Without autosync, rephasors will suffer from time drift, even if they are playing at the same rate.

Right where the voices settle down, you can hear some voices consistently playing at the wrong time. It never lines up. This is the "drift".

The rephasor is at the core of my gesture sequencer, Gest. Most of the constructs and complexities in Gest have something to do with mitigating this clock drift.

But now, here it is, clock drift prevention baked into the rephasor as part of the DSP algorithm. This has a lot of implications for what can be possible now.

A new model for a gesture sequencer can be reimagined as a DSP block diagram.

Instead of reading from a fairly linear score like Gest, this new system can be controlled in a more nonlinear way using a state machine and/or VM.

It would be a much more elegant system. A VM would allow for more generative musical structures to emerge. Also, multiple gestures could share the same VM, allowing for concurrent cross-communication between gestures.

(Or, to put it another way, listen for the looney tune slide guitar sound that they used to play at the end credits. That's about where it starts syncing up again.)
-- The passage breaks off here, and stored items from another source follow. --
0.6499], ["O", 0.9128, 0.7564, 0.9632], ["O", 0.806, 0.8021, 0.8958], ["O", 0.0, 0.7424, 0.7705], ["Al", 0.6389, 0.2766, 0.7888], ["O", 0.6138, 0.7214, 0.6773], ["O", 0.4681, 0.1511, 0.6715], ["Al", 0.0529, 0.4407, 0.5131], ["Nb", 0.5035, 0.3265, 0.6778], ["O", 0.7116, 0.895, 0.8174], ["O", 0.0398, 0.1536, 0.7731], ["O", 0.9441, 0.3367, 0.536], ["O", 0.7497, 0.9036, 0.6216], ["Al", 0.7762, 0.4401, 0.7192], ["O", 0.5341, 0.3249, 0.6155], ["O", 0.6823, 0.2806, 0.5446], ["O", 0.8781, 0.3735, 0.9879], ["O", 0.4708, 0.9474, 0.8063], ["O", 0.442, 0.2738, 0.9599], ["O", 0.4381, 0.7345, 0.622], ["O", 0.5319, 0.7054, 0.9556], ["O", 0.7831, 0.7734, 0.4698], ["O", 0.7791, 0.3083, 0.4643], ["O", 0.2769, 0.0271, 0.6205], ["O", 0.5471, 0.789, 0.8721], ["O", 0.2911, 0.151, 0.7382], ["Nb", 0.9756, 0.4815, 0.8548], ["Al", 0.3915, 0.7015, 0.5714], ["O", 0.1005, 0.0974, 0.8663], ["O", 0.3076, 0.6892, 0.8035], ["O", 0.0645, 0.9484, 0.7124], ["Al", 0.7876, 0.5255, 0.7956], ["Al", 0.4093, 0.3284, 0.8402], ["Nb", 0.0738, 0.7398, 0.555], ["Al", 0.6575, 0.417, 0.8821], ["Nb", 0.784, 0.6207, 0.5745], ["Al", 0.4306, 0.0576, 0.6222], ["O", 0.7032, 0.2876, 0.9099], ["O", 0.9034, 0.1298, 0.5967], ["O", 0.2015, 0.9859, 0.7974], ["O", 0.6806, 0.6096, 0.8873], ["Al", 0.9789, 0.8171, 0.7216], ["O", 0.2739, 0.0277, 0.5309], ["O", 0.3793, 0.8655, 0.9874], ["Al", 0.241, 0.5356, 0.7977], ["Nb", 0.1305, 0.1041, 0.7275], ["O", 0.7694, 0.5169, 0.5302]]}, "definitions": "The barrier for holes is the channel's valence edge less the insulator's, and that for electrons is the insulator's conduction edge less the channel's. By our own rule, the glass's valence edge passes over one filled level for every 20 anions, which in oxides usually puts it 0.2 to 0.7 eV under the highest, and with nitrogen can put it further. Its conduction edge passes over up to as many empty levels that are spread over fewer than ten atoms.", "run_times": ["r²SCAN and HSE06 on the channel's crystal in our DFT code (8 atoms): 26 s on 16 vCPUs (Intel Xeon).", "melt, quench and vibrations of the glass with PET-MAD, 6 runs (119 atoms): 934 to 1,156 s each on 4 vCPUs (Intel Xeon).", "r²SCAN relaxation of the glass in our DFT code, 6 runs (119 atoms): 106 to 622 s each on 16 vCPUs (AMD EPYC, Intel Xeon).", "levels of the glass in our DFT code, once with HSE06 and twice with dielectric-dependent PBE0, 6 runs (119 atoms): 239 to 442 s each on 16 vCPUs (AMD EPYC, Intel Xeon).", "melt and quench of the insulator on the channel with PET-MAD, 10 runs (239 atoms): 558 to 2,643 s each on 16 vCPUs (AMD EPYC, Intel Xeon).", "r²SCAN relaxation of the stack in our DFT code, 10 runs (239 atoms): 148 to 268 s each on 16 vCPUs (Intel Xeon)."]}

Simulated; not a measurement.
{"formula": "Na2Sr3Br8", "space_group": "C2/m", "property": "Bader charges", "method": {"name": "r²SCAN+rVV10, with Bader's analysis of the density", "program": "our DFT code", "known_error": "In our tests on over 100 crystals, our DFT code's and VASP's mean charges of an element differed by 0.01 e in the median, and by about 0.3 e at most, in perchlorates, where our DFT code's match a calculation with all the electrons."}, "notes": ["A Bader charge is not an oxidation state: in a salt it's usually smaller, and in an alloy it also counts how the atoms share the space.", "Our own script averages the atoms' charges, and gives any maximum of the density on a bond between two like atoms of a non-metal or metalloid to those atoms.", "The remaining notes are on the crystal's structure and ground state.", "The gap of a halide in r²SCAN+rVV10 is typically 25 to 35% too narrow, by our tests."], "structure": {"cell": {"a": 13.548, "b": 8.78, "c": 7.669, "beta": 94.5}, "sites": [["Na", "4i", 0.2905, 0, 0.9674], ["Sr", "2a", 0, 0, 0], ["Sr", "4h", 0, 0.2531, 0.5], ["Br", "4i", 0.1235, 0, 0.3438], ["Br", "4i", 0.3804, 0, 0.6481], ["Br", "8j", 0.1322, 0.2315, 0.8425]], "relaxed_in": "r²SCAN+rVV10", "starting_structure": "a calculated one from the Alexandria database"}, "values": {"mean_charges_e": {"Na": 0.88, "Sr": 1.58, "Br": -0.81}, "mean_basin_volumes_Å3": {"Na": 10.5, "Sr": 19.3, "Br": 45.9}}, "ground_state": {"method": "r²SCAN+rVV10", "program": "our DFT code", "energy_above_hull_meV_per_atom": 72, "magnetic_order": "none"}, "run_times": {"this_property": ["Our DFT code, r²SCAN+rVV10 single point with Bader charges (13 atoms, 90 k-points): 18 s on 16 vCPUs (Intel Xeon)."]}}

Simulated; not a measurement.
{"material": "amorphous SiO₂/largely crystalline HfO₂ with an oxide layer of 50% La and 50% Nb, at 10.9×10¹⁴ cations/cm²", "family": "thinner and thicker dipole layers between amorphous silica and largely crystalline hafnia", "design": {"dopant": "La", "codopant": "Nb", "share": 50, "cations": 12}, "added_cations_1e14_per_cm2": {"La": 5.44, "Nb": 5.44}, "method": "Learned potentials made this structure. NEP89 quenched the two films, and PET-MAD relaxed them, and then, with every mass set to 25 u, melted the middle of the stack at 5000 K, held it at 3200 K for 4.5 ps, cooled it to 1400 K in 9 ps and then to 100 K, and relaxed it. r²SCAN at 500 eV (PAW, Γ point, dipole correction) then relaxed it for up to 12 steps, towards 0.12 eV/Å. Atoms tagged 0 stayed where the potentials put them, and those tagged 2 moved as one body. The undoped stacks' and crystalline oxides' values were calculated beforehand in the DFT code, with the same PAW files. A threshold shift is the vacuum step of a blank, which is the same stack with a layer of HfO₂, less this stack's. The blank's layer has as many cations as this one. What HSE06 adds to the blank is taken from a blank with eight. No cell was tested for whether bonds still join the silica to the hafnia.", "check_against_measurements": "At this dose the method failed its check. With La, Al and Y, mean shifts from the blank were 0.37 V off, where predicting no shift gives 0.29, though the three came out in the measured order. From the stack with no layer, which wasn't the check's zero, they were 0.20 V off. The measured values were interpolated or scaled from other doses, and the other elements and quantities are unchecked at this one. Measured with La alone, in other stacks: −55 mV for each 10¹⁴/cm² (Suarez-Segovia et al., IEEE Electron Device Letters), and −0.35 V from a cap of unknown dose (Sato et al., VLSI Symposium 2008). No measured shift was compared for Nb.", "limits": "There is no silicon channel, gate metal or fixed charge, and the layer was put at the interface by hand. The potentials have no explicit long-range electrostatics. PET-MAD's energies favour large dipoles more than r²SCAN's do, so it probably exaggerates differences between layers. The slab's free faces can set its gap. The melt's height is fixed by an assumed volume for each oxide, which the added thickness mostly repeats.", "note": "This is one small glass. Its step scatters from glass to glass by 0.6 to 1.2 V, depending on the layer, so only the mean of many is a prediction. A state's shares are as the DFT code divides it among the atoms, and another division would give other shares.", "zero_of_the_shifts": "The blank only adds HfO₂ to HfO₂, which should shift nothing, yet its vacuum step lies 0.41 ± 0.05 V from that of the stack with no layer, for an unknown cause. So the zero of these shifts is unsure by about that much, and those from the blank were mostly more negative than the measured ones.", "threshold_shift_of_all_cells_V": {"mean": -0.447, "standard_error": 0.075, "cells": 128, "mean_from_the_stack_with_no_layer": -0.037}, "r2SCAN": {"vacuum_step_hafnia_less_silica_eV": -0.434, "slab_gap_eV": 3.575, "highest_filled_state_shares": {"O": 0.96, "Si": 0.0, "Hf": 0.04, "La": 0.0, "Nb": 0.0}, "lowest_empty_state_shares": {"O": 0.31, "Si": 0.0, "Hf": 0.02, "La": 0.03, "Nb": 0.64}, "threshold_shift_V": -1.405, "largest_force_left_eV_per_angstrom": 0.109, "dopants": {"La": {"effective_coordination_number": 5.66, "oxygen_bond_angstrom": 2.413, "share_of_its_oxygens_on_Si": 0.38, "share_of_its_oxygens_on_Hf": 0.28}, "Nb": {"effective_coordination_number": 4.53, "oxygen_bond_angstrom": 1.92, "share_of_its_oxygens_on_Si": 0.2, "share_of_its_oxygens_on_Hf": 0.32}}, "Si_O_Si_bridges": 42, "oxygens_on_one_Si": 12, "O_O_bonds": 0}, "structure_from_the_learned_potentials": {"cell_angstrom": [10.5, 10.5, 31.0], "elements": "O O O O O Si Si O O O O O O O Si O O Si O O O Si Si Si Si O O Si O O O Si O Si O O O O O O O Si O O O Si O Si O O Si Si O O Si O Si O O Si Si O O O Si O Si O O Si O Si O O O O Hf Hf O Hf Hf O O O O O O O O Hf O O Hf Hf O Hf O Hf Hf O O O Hf O Hf Hf O Hf O Hf O O O O Hf O Hf Hf O Hf O Hf O Hf O O O O O O O O O O O O O O O Hf Hf Hf O O O O La Nb O La O O O O O O O Nb Nb O O O O La Nb O O O O O O O La La Nb O Nb La O O", "tags": "000100001100000111100001011101001111100100100110101111101101001110011110211212212211111222212122211111211222112122121222111211122212112221212112111111111111111111111111111111111111", "positions_angstrom": [[8.595, 2.858, 5.122], [7.49, 2.323, 7.433], [4.572, 2.184, 7.717], [4.824, 6.645, 11.935], [8.938, 7.068, 8.374], [7.246, 3.088, 6.024], [4.482, 1.883, 6.128], [7.182, 4.684, 6.306], [7.99, 3.188, 11.614], [3.097, 10.401, 10.414], [0.291, 10.341, 7.787], [3.583, 8.041, 5.671], [9.866, 8.601, 6.081], [5.073, 6.066, 6.235], [10.054, 2.414, 5.725], [10.244, 4.57, 11.636], [2.252, 5.67, 12.222], [4.352, 3.069, 9.162], [3.262, 2.362, 10.083], [5.875, 2.416, 5.444], [7.478, 7.368, 6.272], [3.532, 6.531, 6.275], [8.811, 2.454, 8.355], [5.413, 7.956, 11.103], [6.568, 6.095, 6.809], [9.015, 3.74, 9.282], [1.754, 8.317, 9.903], [2.564, 1.317, 11.089], [2.935, 6.519, 7.795], [3.302, 7.373, 14.05], [10.207, 0.818, 5.387], [3.209, 9.513, 6.258], [3.807, 4.627, 9.211], [0.596, 8.624, 11.003], [0.95, 9.479, 12.31], [0.975, 1.504, 11.037], [8.944, 1.134, 9.301], [2.65, 5.409, 5.461], [6.499, 6.269, 8.43], [5.791, 3.066, 10.001], [4.184, 0.282, 5.883], [2.167, 3.931, 6.002], [1.224, 5.547, 9.786], [8.343, 9.506, 7.9], [10.048, 2.59, 7.335], [7.664, 6.74, 9.453], [5.748, 3.427, 12.78], [9.527, 10.202, 8.797], [8.106, 5.68, 10.606], [0.786, 3.398, 5.299], [3.624, 6.172, 12.994], [1.775, 0.199, 16.502], [9.885, 9.414, 10.183], [4.401, 8.245, 9.888], [0.878, 5.732, 11.358], [2.064, 4.099, 7.636], [3.104, 9.117, 9.461], [2.571, 10.139, 17.808], [1.741, 9.798, 5.663], [8.884, 4.274, 10.776], [8.673, 8.107, 7.105], [3.147, 9.31, 7.861], [0.114, 7.145, 11.497], [5.455, 9.155, 12.197], [6.367, 10.406, 12.83], [3.262, 2.797, 5.597], [2.335, 5.307, 8.707], [6.903, 7.807, 10.437], [6.293, 1.094, 11.679], [6.345, 2.688, 11.492], [7.913, 10.13, 13.026], [0.245, 10.005, 6.197], [3.945, 2.762, 25.811], [5.282, 4.375, 20.271], [1.681, 3.234, 18.525], [1.503, 2.762, 25.871], [8.897, 0.97, 21.723], [2.652, 4.511, 25.446], [9.153, 8.011, 23.857], [1.062, 9.721, 20.507], [0.064, 6.26, 24.347], [9.193, 9.766, 25.807], [5.017, 6.346, 22.181], [0.06, 4.508, 20.352], [4.376, 8.867, 16.003], [5.024, 9.742, 22.2], [10.427, 2.06, 14.24], [9.193, 2.765, 25.81], [6.751, 2.763, 25.864], [2.652, 1.011, 25.445], [6.432, 1.014, 24.046], [7.537, 0.85, 20.075], [7.898, 4.513, 25.438], [3.864, 4.654, 21.669], [1.503, 9.759, 25.87], [0.066, 2.763, 24.341], [9.155, 1.019, 23.853], [1.035, 2.606, 20.339], [3.596, 1.041, 21.76], [4.955, 0.977, 20.297], [10.339, 7.985, 20.42], [2.339, 8.146, 19.877], [2.652, 8.01, 25.447], [5.023, 2.727, 22.22], [1.068, 6.349, 20.413], [5.314, 6.263, 24.337], [6.428, 4.514, 24.047], [7.899, 8.012, 25.439], [7.737, 9.761, 22.043], [6.199, 2.575, 20.4], [3.905, 1.014, 23.859], [2.57, 3.01, 21.582], [6.752, 6.264, 25.862], [3.945, 9.766, 25.816], [8.804, 7.954, 21.687], [3.904, 8.017, 23.86], [3.666, 7.99, 21.758], [7.902, 1.014, 25.436], [1.18, 1.012, 24.055], [0.068, 9.761, 24.34], [7.592, 8.316, 20.005], [9.147, 4.535, 21.798], [10.319, 6.26, 22.243], [5.314, 2.763, 24.338], [4.999, 6.97, 17.633], [2.487, 6.29, 21.88], [10.322, 2.637, 22.17], [1.178, 4.514, 24.06], [1.505, 6.26, 25.878], [3.948, 6.263, 25.814], [10.298, 9.863, 22.152], [6.753, 9.764, 25.865], [2.582, 7.239, 16.98], [2.48, 9.678, 21.99], [9.15, 4.519, 23.854], [3.901, 4.517, 23.857], [9.193, 6.262, 25.818], [7.853, 2.933, 21.521], [1.18, 8.007, 24.058], [6.261, 9.768, 20.516], [5.314, 9.764, 24.341], [3.82, 8.589, 18.224], [5.078, 1.53, 16.516], [6.43, 8.014, 24.048], [1.284, 9.338, 15.678], [7.514, 10.444, 16.247], [4.197, 2.7, 14.668], [0.63, 7.82, 16.887], [6.228, 3.855, 15.64], [9.801, 0.835, 12.383], [7.931, 6.065, 21.363], [10.198, 0.944, 20.091], [2.193, 0.919, 20.269], [4.203, 5.113, 14.064], [2.824, 5.306, 19.595], [9.058, 2.611, 17.393], [4.838, 8.227, 20.088], [2.168, 4.895, 17.818], [10.322, 2.906, 15.848], [6.024, 6.749, 15.115], [2.693, 0.946, 15.388], [9.987, 7.104, 15.811], [3.696, 4.901, 16.66], [7.051, 5.064, 13.958], [4.355, 6.663, 15.827], [6.626, 2.919, 18.461], [0.485, 1.149, 16.823], [5.586, 9.769, 18.208], [0.725, 6.156, 18.254], [1.195, 4.097, 16.092], [5.466, 0.277, 14.158], [7.695, 5.409, 17.787], [6.367, 6.342, 19.512], [8.902, 0.301, 18.026], [5.694, 10.366, 16.334], [3.155, 1.354, 12.606], [7.499, 3.785, 17.063], [2.995, 9.741, 13.775], [10.417, 9.065, 18.101], [8.811, 4.053, 15.369]]}, "structure_after_r2SCAN": {"cell_angstrom": [10.5, 10.5, 31.0], "elements": "O O O O O Si Si O O O O O O O Si O O Si O O O Si Si Si Si O O Si O O O Si O Si O O O O O O O Si O O O Si O Si O O Si Si O O Si O Si O O Si Si O O O Si O Si O O Si O Si O O O O Hf Hf O Hf Hf O O O O O O O O Hf O O Hf Hf O Hf O Hf Hf O O O Hf O Hf Hf O Hf O Hf O O O O Hf O Hf Hf O Hf O Hf O Hf O O O O O O O O O O O O O O O Hf Hf Hf O O O O La Nb O La O O O O O O O Nb Nb O O O O La Nb O O O O O O O La La Nb O Nb La O O", "tags": "000100001100000111100001011101001111100100100110101111101101001110011110211212212211111222212122211111211222112122121222111211122212112221212112111111111111111111111111111111111111", "positions_angstrom": [[8.595, 2.858, 5.122], [7.49, 2.323, 7.433], [4.572, 2.184, 7.717], [4.854, 6.637, 11.775], [8.938, 7.068, 8.374], [7.246, 3.088, 6.024], [4.482, 1.883, 6.128], [7.182, 4.684, 6.306], [7.946, 3.158, 11.524], [3.097, 10.389, 10.43], [0.291, 10.341, 7.787], [3.583, 8.041, 5.671], [9.866, 8.601, 6.081], [5.073, 6.066, 6.235], [10.054, 2.414, 5.725], [10.224, 4.538, 11.55], [2.249, 5.637, 11.974], [4.341, 3.103, 9.117], [3.245, 2.356, 9.977], [5.875, 2.416, 5.444], [7.478, 7.368, 6.272], [3.532, 6.531, 6.275], [8.811, 2.454, 8.355], [5.42, 7.982, 10.992], [6.568, 6.095, 6.809], [8.964, 3.783, 9.224], [1.754, 8.302, 9.907], [2.476, 1.346, 10.954], [2.935, 6.519, 7.795], [3.15, 7.479, 13.701], [10.207, 0.818, 5.387], [3.209, 9.513, 6.258], [3.78, 4.657, 9.245], [0.558, 8.597, 10.969], [0.886, 9.494, 12.24], [0.896, 1.447, 10.745], [8.933, 1.132, 9.299], [2.65, 5.409, 5.461], [6.499, 6.269, 8.43], [5.801, 3.16, 9.881], [4.184, 0.282, 5.883], [2.167, 3.931, 6.002], [1.11, 5.575, 9.649], [8.343, 9.506, 7.9], [10.048, 2.59, 7.335], [7.67, 6.745, 9.44], [5.671, 3.529, 12.606], [9.527, 10.202, 8.797], [8.064, 5.679, 10.614], [0.786, 3.398, 5.299], [3.556, 6.241, 12.745], [1.602, 0.406, 16.238], [9.846, 9.361, 10.142], [4.402, 8.246, 9.788], [0.814, 5.718, 11.236], [2.064, 4.099, 7.636], [3.089, 9.122, 9.452], [2.323, 10.267, 17.553], [1.741, 9.798, 5.663], [8.845, 4.262, 10.736], [8.673, 8.107, 7.105], [3.147, 9.31, 7.861], [0.055, 7.124, 11.452], [5.407, 9.18, 12.069], [6.269, 10.481, 12.638], [3.262, 2.797, 5.597], [2.335, 5.307, 8.707], [6.93, 7.851, 10.384], [6.135, 1.149, 11.486], [6.294, 2.74, 11.373], [7.816, 10.229, 12.828], [0.245, 10.005, 6.197], [3.66, 2.955, 25.38], [4.985, 4.565, 19.878], [1.435, 3.423, 18.104], [1.218, 2.954, 25.44], [8.632, 1.162, 21.298], [2.368, 4.704, 25.015], [8.868, 8.204, 23.426], [0.817, 9.906, 20.034], [-0.221, 6.453, 23.916], [8.908, 9.959, 25.376], [4.747, 6.533, 21.759], [-0.231, 4.695, 19.909], [4.17, 9.039, 15.694], [4.752, 9.939, 21.771], [10.273, 2.267, 13.91], [8.908, 2.958, 25.379], [6.466, 2.956, 25.433], [2.366, 1.204, 25.014], [6.147, 1.206, 23.615], [7.274, 1.051, 19.64], [7.614, 4.705, 25.007], [3.575, 4.85, 21.257], [1.218, 9.952, 25.439], [-0.219, 2.956, 23.91], [8.87, 1.212, 23.422], [0.772, 2.808, 19.927], [3.333, 1.232, 21.327], [4.695, 1.181, 19.868], [10.098, 8.164, 20.018], [2.1, 8.287, 19.46], [2.367, 8.202, 25.016], [4.746, 2.908, 21.8], [0.794, 6.525, 20.019], [5.029, 6.456, 23.906], [6.143, 4.706, 23.616], [7.614, 8.205, 25.008], [7.466, 9.972, 21.631], [5.934, 2.783, 20.013], [3.62, 1.206, 23.428], [2.293, 3.205, 21.173], [6.467, 6.456, 25.432], [3.66, 9.958, 25.386], [8.555, 8.166, 21.27], [3.618, 8.21, 23.429], [3.399, 8.169, 21.341], [7.617, 1.206, 25.006], [0.896, 1.205, 23.624], [-0.218, 9.953, 23.909], [7.358, 8.511, 19.606], [8.876, 4.715, 21.379], [10.059, 6.431, 21.819], [5.03, 2.956, 23.907], [4.807, 7.12, 17.293], [2.206, 6.488, 21.486], [10.056, 2.837, 21.742], [0.894, 4.706, 23.629], [1.22, 6.453, 25.447], [3.663, 6.456, 25.383], [10.027, 10.052, 21.702], [6.468, 9.956, 25.434], [2.391, 7.385, 16.582], [2.213, 9.857, 21.532], [8.865, 4.712, 23.424], [3.616, 4.71, 23.426], [8.908, 6.455, 25.388], [7.576, 3.114, 21.147], [0.895, 8.2, 23.627], [6.003, 9.957, 20.096], [5.029, 9.957, 23.91], [3.601, 8.725, 17.879], [5.202, 1.732, 16.244], [6.145, 8.207, 23.617], [1.129, 9.577, 15.358], [7.366, 10.333, 15.91], [4.123, 2.857, 14.496], [0.439, 8.045, 16.556], [6.079, 4.188, 15.385], [9.756, 0.832, 12.223], [7.678, 6.263, 20.981], [9.939, 1.15, 19.668], [1.925, 1.129, 19.861], [4.106, 5.242, 13.87], [2.556, 5.465, 19.232], [8.892, 2.838, 17.01], [4.616, 8.369, 19.701], [1.948, 5.09, 17.438], [10.168, 3.145, 15.496], [5.839, 7.018, 14.776], [2.652, 1.134, 15.242], [9.805, 7.415, 15.432], [3.527, 5.037, 16.366], [6.884, 5.344, 13.648], [4.184, 6.79, 15.514], [6.542, 3.369, 18.19], [0.315, 1.375, 16.482], [5.36, 9.925, 17.891], [0.499, 6.371, 17.85], [1.022, 4.373, 15.681], [5.342, 0.389, 13.924], [7.656, 5.769, 17.387], [6.179, 6.482, 19.141], [8.699, 0.532, 17.641], [5.566, 10.48, 16.027], [2.965, 1.502, 12.488], [7.409, 4.123, 16.732], [2.924, 9.871, 13.609], [10.245, 9.318, 17.773], [8.674, 4.302, 14.992]]}, "run_times": ["melt and quench of 2 cells with the learned potential PET-MAD, 64 runs (180 atoms): 2,250 to 5,180 s each on 4 vCPUs (AMD EPYC, Intel Xeon).", "r²SCAN relaxation, 128 runs (180 atoms): 137 to 967 s each on 16 vCPUs (AMD EPYC, Intel Xeon).", "HSE06 single point, 4 runs (180 atoms): 591 to 1,078 s each on 16 vCPUs (AMD EPYC, Intel Xeon)."]}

@paul Why do they drift? Do they have independent clocks?

@freakazoid Yes, they can be thought of as independent clocks, defined in relative terms.

a big contributor to drift is that I intentionally use truncation instead of wraparound in the new phasors (this is better when it's being used as a clock signal). So that small bit of timing information gets lost. There's also bound to be natural floating point numerical errors at some point too.

The synchronization aspect adds check-in and course correction between the original phasor and the rephasor.

@paul What is the difference between truncation and wraparound in this context?

@freakazoid it's how the phasor handles the extra values that go beyond 1. Wraparound saves the bits (using modulo to be in range 0 and 1 if needed). Truncation discards the bits completely and starts over.

For example, say the phasor is incremented and goes to 1.001. with wraparound, the next value goes to 0.001. with truncation, the next value is 0.

@paul Ah, that makes sense! Why would that make it better suited to use as a clock?

@freakazoid the alternative clock signal I've used in the past is an impulse, a single sample tick that repeats periodically. A phasor is better than a clock because it embeds progress within the beat.

@paul Sure, and you can use it to generate an index into a lookup table to make a NCO.

@freakazoid I use my own quirky system. The core of it is something called sndkit:

@paul Where can I read about Gest, or gestural sequencers? Not sure I understand the term, but I’m interested in composable/combinable sequencers, which it sounds like you’re talking about?